Developer John McCurdy was seeking preliminary commercial site plan approval for The Cottages, a 31-unit single detached cottage style development that would also have a clubhouse in The Highlands subdivision. McCurdy has also developed The Highlands. His son, J.W. McCurdy, originally attempted to develop The Cottages before he redesigned the project and presented his proposal to the board.
Jeff Williams of Williams Engineering representing McCurdy said the development would be condo ownership and has begun the process of contacting the Mississippi Department of Health and Mississippi DEQ. Williams also presented a letter from the engineer of Punkin Water Association, which would serve the development, stating the project would “not have an adverse impact” on the water association’s capacity to provide service.
“The water association guarantee they can handle what we are asking for with out disruption of services,” Williams said.
Despite those assurances some residents from The Highlands, as well as Tuscan Hills and The Lakes – who are also served by Punkin Water Association – expressed concerns with the development. Particularly in regard to water pressure and clarity of water, something that has plagued the water association as it works to make improvements to the water system.
Williams reminded the commission and those in attendance that the “health department makes the call if there’s a health issue with water.”
“We can’t turn it on until they gives us approval,” Williams said.
The commission denied the proposed development 3-2 with TJ Ray, James Thompson and Dick Marchbanks voting nay. Ray Garrett and Johnny Sowell both favored the project.
McCurdy is expected to appeal the decision to the Lafayette County Board of Supervisors.
Meanwhile, a 35-unit development that would be below Spring Lake dam also came before the commission. Developer Brantney Cox decided to cut down the number of units in an effort to alleviate water supply concerns. The development would also be supplied by the Punkin Water Association. But the main concern has been the dam, which is considered by MEMA to be a high hazard dam following a study that was completed earlier this year.
Currently, the home owner’s association is in the process of making necessary improvements to the dam.
County officials also consider the potential development in a community flood plain.
County engineer Larry Britt said upon MEMA recommendations, the project would require three stipulations including buyers being made aware the potential for flooding in the Spring Lake dame occurs, the subdivision be placed on the emergency action plan for Spring Lake, and require all houses within the development be constructed on conventional foundation with a minimum three-foot crawl space and not be constructed on a grade slab foundations.
Britt said MEMA has recommended to other areas of the state the three-foot minimum elevation in case of a catastrophic failure or leak of a dam that would give residents a certain amount of time to evacuate.
Williams said that stipulation would make a huge difference in the construction of the houses.
Cox and Williams could not agree on the three-foot elevation requirement.
Ray made a motion to table the issue rather than kill the project, but Cox wanted a vote. Ray made the motion to deny the project and the commission voted 2-1 to deny with two abstentions from Garrett and Thompson.
“If we start choosing who can build below a lake, then we need to start choosing who can build the lake,” Cox said.

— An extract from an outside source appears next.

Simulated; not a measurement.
{"formula": "La2CuInSe4", "space_group": "Cmcm", "property": "relaxed structure and formation energy", "method": {"name": "r²SCAN+rVV10", "program": "dft"}, "notes": ["A learned potential took the relaxation's first steps, and DFT finished it. No distortion of lower symmetry was looked for, except any that an order of spins or orbitals brings, so the crystal may be unstable against one.", "The hull is built from a list of measured and predicted phases of these elements, in the same method. Most of those were relaxed by a learned potential and then loosely by DFT, which in a few left the potential's cell as it was.", "In our tests the cohesive energies of 22 transition metals missed by 0.4 eV per atom on average, and a compound carries its elements' errors in proportion.", "A label such as Se1 counts that element's sites, in the structure's order.", "Our list of phases has no other structure of this formula, so none was compared.", "r²SCAN+rVV10 puts Cu's and Ag's filled d levels too high, so such a compound's gap is typically 0.6 to 1.1 eV too narrow, and can close."], "values": {"formation_energy_eV_per_atom": -1.521, "energy_above_hull_meV_per_atom": 115, "cohesive_energy_eV_per_atom": 4.78, "band_gap_eV": 0.93, "gap_is_direct": false, "least_direct_gap_eV": 1.13, "density_g_per_cm3": 5.7, "volume_Å3_per_atom": 28.09, "magnetic_order": "none", "dimensions_of_bonding": 3, "is_polar": false, "nearest_neighbours_Å": {"Cu–Se": 2.46, "La–Se": 2.92, "In–Se": 3.27}, "neighbours": {"La": "6 Se at 2.92 to 3.03 Å and 2 Cu at 3.48 Å [LaSe₆ octahedron, angles 87 to 93°]", "Cu": "4 Se (2 at 2.46 and 2 at 2.53 Å) and 4 La at 3.48 Å [CuSe₄ tetrahedron, angles 102 to 114°]", "In": "6 Se (2 at 3.27 and 4 at 3.39 Å) [distorted InSe₆ trigonal prism; 2 more Se at 3.97 Å]", "Se1": "4 La at 3.03 Å", "Se2": "2 Cu at 2.53 Å (114° apart), 2 La at 2.92 Å and 2 In at 3.27 Å", "Se3": "1 Cu at 2.46 Å, 3 La (2 at 2.97 and 1 at 3.02 Å) and 2 In at 3.39 Å"}, "shortest_distances_of_other_pairs_Å": {"Cu–In": 3.87}, "lowest_mixture_of_other_formulas": [{"formula": "La2Se3", "space_group": "Pnma", "share_of_atoms": 0.625, "formation_energy_eV_per_atom": -2.356, "structure_is_by_analogy": true}, {"formula": "InSe", "space_group": "R3m", "share_of_atoms": 0.25, "formation_energy_eV_per_atom": -0.654, "structure_is_from": "the Materials Project"}, {"formula": "Cu", "share_of_atoms": 0.125}], "energy_above_that_mixture_meV_per_atom": 115}, "structure": {"cell": {"a": 4.247, "b": 14.494, "c": 14.606}, "sites": [["La", "8f", 0, 0.3649, 0.0628], ["Cu", "4c", 0, 0.8403, 0.25], ["In", "4c", 0, 0.107, 0.25], ["Se", "4a", 0, 0, 0], ["Se", "4c", 0, 0.4354, 0.25], ["Se", "8f", 0, 0.2668, 0.6197]], "relaxed_in": "r²SCAN+rVV10", "before_relaxation": {"source": "a calculated one from the Open Quantum Materials Database", "space_group": "Cmcm", "cell": {"a": 4.273, "b": 14.622, "c": 14.744}, "sites": [["La", "8f", 0, 0.3649, 0.0632], ["Cu", "4c", 0, 0.8384, 0.25], ["In", "4c", 0, 0.1055, 0.25], ["Se", "4a", 0, 0, 0], ["Se", "4c", 0, 0.4334, 0.25], ["Se", "8f", 0, 0.2663, 0.6178]]}}, "notes_on_the_results": {"notes": ["Through its 6 Se, La shares edges with 5 La, 2 Cu and 1 In, and corners with 3 La (La–Se–La 139 to 180°), 1 Cu and 6 In. Through its 4 Se, Cu shares edges with 4 La and 3 In, and corners with 2 La, 2 Cu (Cu–Se–Cu 114°) and 2 In. Through its 6 Se, In shares faces with 2 In, edges with 2 La and 3 Cu, and corners with 12 La and 2 Cu.", "The formation energy is relative to double hcp La, fcc Cu, fcc In and trigonal Se.", "No moments survive from a start with parallel spins.", "The band gap is indirect, from Γ to the zone-boundary point k = (0, 1, 0). The least direct gap lies at a point near k = (0, 0.78, 0). Here k is in the reciprocal axes of the conventional cell."], "on_the_method": {"known_error": "On compounds with a large volume per atom in our tests, it missed measured formation enthalpies by 0.06 eV per atom and volumes by 1.7% on average. Its competing phases and elements may have used any of our builds. Put on one zero, their energies agreed within 0.13 meV per atom in nine of ten, but about one magnetic run in fifty ended in another state."}}, "run_times": {"relaxation_and_ground_state": ["The learned potential PET-MAD, first guess at the structure, which DFT may not use (16 atoms): 13 s on 4 vCPUs (AMD EPYC).", "r²SCAN+rVV10 single point (16 atoms, 24 k-points, spin-polarised): 24 s on 4 vCPUs (AMD EPYC).", "r²SCAN+rVV10 single point (16 atoms, 96 k-points): 13 s on 16 vCPUs (AMD EPYC).", "r²SCAN+rVV10 relaxation, 2 runs (16 atoms): 14 s (96 k-points, 2 steps) and 16 s (48 k-points, 6 steps) on 16 vCPUs (AMD EPYC).", "r²SCAN+rVV10 single point with band energies, 2 runs (16 atoms, 80 k-points): 11 s (bands at 15 k-points) and 28 s (bands at 84 k-points) on 16 vCPUs (AMD EPYC).", "Together these used 24 vCPU-minutes."]}}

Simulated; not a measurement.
{"formula": "Ca3In2Si3O12", "space_group": "Ia-3d", "property": "point defect", "of": {"defect": "Sn on In's site"}, "method": {"name": "DD-RSH-CAM supercell at one k-point, with the atoms held where r²SCAN left them after a search in PBEsol, and corrected for its size", "program": "VASP 6.6.1, with our DFT code for the band gap and the permittivities, and pydefect 0.10.1 for the correction", "known_error": "Seventeen donors' levels were 0.19 eV from measured ones on average, but the six deeper than 0.1 eV were 0.4 off and the worst 1.7."}, "notes": ["Charges from +1 to −1 were calculated, in a supercell of 80 atoms whose images lie 10.7 Å apart. There, at one mean-value k-point, away from Γ, VASP relaxed ten defect structures with PBEsol, and then, with r²SCAN, the best at each charge that the defect held. A relaxation stops, often at its first step in the second functional, once it is predicted to gain under 4 meV more in the first or 8 meV in the second, and that gain is counted. One that runs out of steps may have up to 50 meV left. The size correction (after Kumagai and Oba) uses a static permittivity of 9.6.", "VASP then ran DD-RSH-CAM on four of the defect's structures and on the perfect cell, with the atoms held. Those are the states that were stable in r²SCAN or might become so, and the hybrid hasn't tested any other charge. The valence-band top is the perfect cell's highest level, moved by r²SCAN's step from its k-point to the true top, and the gap of 7.5 eV is DD-RSH-CAM's by our DFT code. DD-RSH-CAM's share of exact exchange falls from 100% at short range to 31% at long range, which is the inverse of the crystal's electronic permittivity, and is half way between at 0.3 Å.", "Only the nearest neighbours are listed, so longer bonds may be left out.", "In our tests on nine oxides of Zn, Cd or main-group metals, DD-RSH-CAM's gap was always wider than the measured one, by 0.7 eV on average. So this gap may be too wide, and levels may lie nearer one edge or both than is given.", "The remaining notes are on the crystal's structure and ground state.", "The gap in r²SCAN is typically 20 to 30% too narrow, by our tests."], "caution": "Some of these results are doubtful; see the notes after them.", "structure": {"cell": {"a": 12.331}, "sites": [["Ca", "24c", 0.125, 0, 0.25], ["In", "16a", 0, 0, 0], ["Si", "24d", 0.375, 0, 0.25], ["O", "96h", 0.0404, 0.0528, 0.6611]], "relaxed_in": "r²SCAN", "starting_structure": "a calculated one from the Materials Project"}, "values": {"host_band_gap_eV": 7.53, "stable_charges": [1, -1], "transition_levels": [{"charges": "+1/-1", "above_valence_band_eV": 6.23, "below_conduction_band_eV": 1.29}]}, "ground_state": {"method": "r²SCAN", "program": "our DFT code", "energy_above_hull_meV_per_atom": 0, "magnetic_order": "none"}, "notes_on_the_results": {"notes": ["As the Fermi level rises through the gap, the defect's charge goes from +1 to −1. (+1/−1) lies 6.23 eV above the valence-band top and 1.29 eV below the conduction-band bottom. It takes more than one electron at once (negative U), and there the charge 0 lies 0.35 eV higher.", "Counting from the valence-band top, the study from r²SCAN's energies, in HSE06's gap of 5.7 eV, has (+1/0) at 4.41 eV; (0/−1) unsettled at 5.26 eV. That puts (+1/0) 1.26 eV below HSE06's conduction-band bottom. That study's energy at a charge of 0 isn't plain r²SCAN's, whose self-interaction tends to spread a carrier. The trapped electron's energy is taken from its orbital, as calculated in the same structure without that carrier. Not all of that study's levels are settled.", "At a charge of +1, it has 6 O at 2.07 Å, where In had 6 O at 2.15 Å. At a charge of −1, it has 6 O at 2.37 Å, where In had 6 O at 2.15 Å.", "With self-interaction taken out, the study in r²SCAN traps an electron 1.26 eV from the conduction-band bottom, at a charge of 0. Methods can differ by half an eV or more on such a carrier, even on one structure."]}, "run_times": {"this_property": ["Our DFT code, r²SCAN DFPT permittivity and Born charges with their ground state (80 atoms, 3×3×3 k-mesh, further k-points of its own for the field's response): 98 s on 16 vCPUs (AMD EPYC).", "Our DFT code, RPA@r²SCAN dielectric matrix at one q-point with its ground state (80 atoms, 1 k-point, 3,911 empty bands, 100 eV screening cutoff): 5.0 min on 16 vCPUs (AMD EPYC).", "Our DFT code, DD-RSH-CAM single point (80 atoms, 2×2×2 k-mesh): 3.7 min on 32 vCPUs (AMD EPYC).", "Our DFT code, r²SCAN single point (80 atoms, 3×3×3 k-mesh): 11 s on 16 vCPUs (AMD EPYC).", "Our DFT code, HSE06 single point (80 atoms, 2×2×2 k-mesh): 2.9 min on 32 vCPUs (AMD EPYC).", "Our DFT code, r²SCAN single point with band energies (80 atoms, 3×3×3 k-mesh, bands at 4 k-points): 12 s on 16 vCPUs (AMD EPYC).", "Our DFT code, r²SCAN DFPT Γ-point phonons, permittivity and Born charges with their ground state (80 atoms, 3×3×3 k-mesh, further k-points of its own for the field's response): 5.4 min on 16 vCPUs (AMD EPYC).", "pydefect, finite-size charge corrections, 16 runs: 2 to 3 s each on 4 vCPUs (AMD EPYC), summing to 34 s.", "Its runs, timed or not, include those on the perfect crystal, and the semilocal search for the defect's structures."]}}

Cox will also likely appeal the decision to the supervisors.
A third development that came before the commission for the first time would be a mixed-use development of 175 condo units located on the west side of Old Taylor Road.
Taylor Crossing be located on the south end of the Thacker Mountain bike trail, according to Paul Koeshinina of Precision Engineering. The trail would actually extend through the property.
Koeshinina said the development would connect to Taylor Green Utility and Taylor Water Association.
“We are here hoping to get concept approval to make sure we are headed in the right direction,” Koeshinina said. “We are simply looking at a site plan and not turning any dirt yet.”
He said the project would be developed in phases depending what Taylor Water could accommodate in phases.
The commission granted preliminary commercial site plan approval contingent upon adequate water and sewer.